TWiG: Is there anything exclusive you can offer from Watchmen for the listeners of TWiG?
DH: Well, I can’t tell you anything about what’s in the movie, because it’s all confidential. But I can tell you that I’m at the Writer’s Guild right now and I literally found out five minutes before the interview started that I’m getting screenplay credit. The screenplay is by myself and Alex Tse, who worked with Zack. That’s a bit of news that only you and my wife know at the moment.
TWiG: That’s tremendously cool. Now I have to make sure this gets out fast.
DH: Yeah, put it out fast and that’ll be an exclusive for you.
 
Interesting, Hayter makes it seem like he had a lot more involvement then I would've believed before. I thought he was totally off the project as of a while back, and that Snyder just basically threw out everything that came before.
 
I love David Hayter. He's always been my screenwriting idol. The man made this project happen, as far as I'm concerned, with his fantastic initial adaption of it, even under studio pressure. They built the Alex Tse draft off his script.
 
Isn't the Alex Tse draft supposed to be bad?

I like Hayter's work a lot. His Iron Man script was totally off though. I respect Hayter highly considering he was a guy that came to Hollywood to be an actor but he still succeeded at becoming a screenwriter and became a part of the most important, popular game series of all time.

He should try writing or directing a movie that's not based on a comic book though.
 
Isn't the Alex Tse draft supposed to be bad?

It's supposed to be.

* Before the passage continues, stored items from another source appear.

{"compound": "AgAu3O4", "space_group": "P-1", "system": "P-1 order with 46% unlike pairs", "method": "PBEsol", "ΔHf [eV atom⁻¹]": -0.08}
{"compound": "orthorhombic PbHg₂SnS₄", "space_group": "Pmmm", "method": "PET-MAD-S 1.6 (machine-learned potential)", "ΔHf [eV atom⁻¹]": -0.32}
{"compound": "tetragonal Ca₂MgNi₄Al₃", "space_group": "P4̄m2", "method": "PBEsol", "ΔHf [eV atom⁻¹]": -0.32}
{"compound": "Mn3As", "space_group": "Pm-3n", "method": "r2SCAN", "remark": "doubtful", "ΔHf [eV atom⁻¹]": -0.04}
{"compound": "tetragonal Mn₂FeIr₂CoGa₂", "space_group": "P4̄m2", "method": "r2SCAN", "remark": "doubtful", "ΔHf [eV atom⁻¹]": -0.33}
{"compound": "tetragonal Sr₂Ca₂Sb₂S", "space_group": "I4/mmm", "method": "PET-OMAD-S (machine-learned potential)", "ΔHf [eV atom⁻¹]": -1.37}
{"compound": "orthorhombic ordered Ga₀.₅Al₀.₅Bi", "space_group": "Pmm2", "method": "PBEsol", "ΔHf [eV atom⁻¹]": 0.09}
{"compound": "orthorhombic BaSrHfS₄", "space_group": "Cmmm", "method": "HSE06", "ΔHf [eV atom⁻¹]": -2.07}
{"compound": "monoclinic Cu₄ZnSn", "space_group": "C2/m", "method": "PBEsol", "ΔHf [eV atom⁻¹]": 0.00}
{"compound": "rhombohedral CaSbO₃", "space_group": "R3̄", "method": "HSE06", "remark": "doubtful: it includes the strain energy of another functional's geometry", "ΔHf [eV atom⁻¹]": -2.05}
{"compound": "orthorhombic YRu₂GaC", "space_group": "Cmcm", "method": "PET-OMat-S (machine-learned potential)", "ΔHf [eV atom⁻¹]": -0.41}
{"compound": "monoclinic InSbSe₃", "space_group": "Cc", "method": "LDA", "remark": "doubtful: it includes the strain energy of another functional's geometry", "ΔHf [eV atom⁻¹]": -0.29}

It's really not though, unless you take issue with every little change to the material. It's at once more faithful than Hayter's even though it builds off it, with bigger and more relevant action. Tse essentially took what Hayter did, tightened it up, and built on it in a more faithful and ultimately I think, somewhat more satisfying overall, manner.

A lot of the fanboys who read the Tse draft will tell you it's bad, but they'll tell you that about the Hayter draft as well. I think a lot of that comes from the fact that they take issue with every little change to the source material.

I like Hayter's work a lot. His Iron Man script was totally off though. I respect Hayter highly considering he was a guy that came to Hollywood to be an actor but he still succeeded at becoming a screenwriter and became a part of the most important, popular game series of all time.

I thought his IRON MAN script was fantastic. It just wasn't very faithful to the origin of Iron Man or his relationship with his father, and it didn't include many of the "classic" elements people wanted, like Pepper Potts, Happy Hogan, etc.

He should try writing or directing a movie that's not based on a comic book though.

Agreed.
 
I like parts of the Hayter draft. The action was well written. But Howard Stark being a villain is worse than making Sandman Uncle Ben's killer.

And doesn't Hayter's draft highly sanitize the destruction of New York City and throw a Beatle's quote in at the end? That I hope they would change.
 
Yes, but he sanitizes it by
making it thematically relevant, by utilizing the concept of nuclear holocaust and drawing distinct symbolic paralells with Hiroshima, and the nature of Dr. Manhattan as America's "Secret weapon".
And the quote...that, they did change.
 
I think it is pretty dumb to think of the graphic novel as a story board.

Well obviously he doesn't mean literally. They do have actual storyboards, of course. But they're based on the graphic novel as much as possible, which is a good thing.
 
Yes, but he sanitizes it by
making it thematically relevant, by utilizing the concept of nuclear holocaust and drawing distinct symbolic paralells with Hiroshima, and the nature of Dr. Manhattan as America's "Secret weapon".
And the quote...that, they did change.

That doesn't really jive with the image they are trying to create with this movie, which is supposed to have Nixon, all the old school Minutemen stuff, etc.

I think that it wasn't some sort of nuclear holocaust had a lot to do with Veidt's plan apparently working.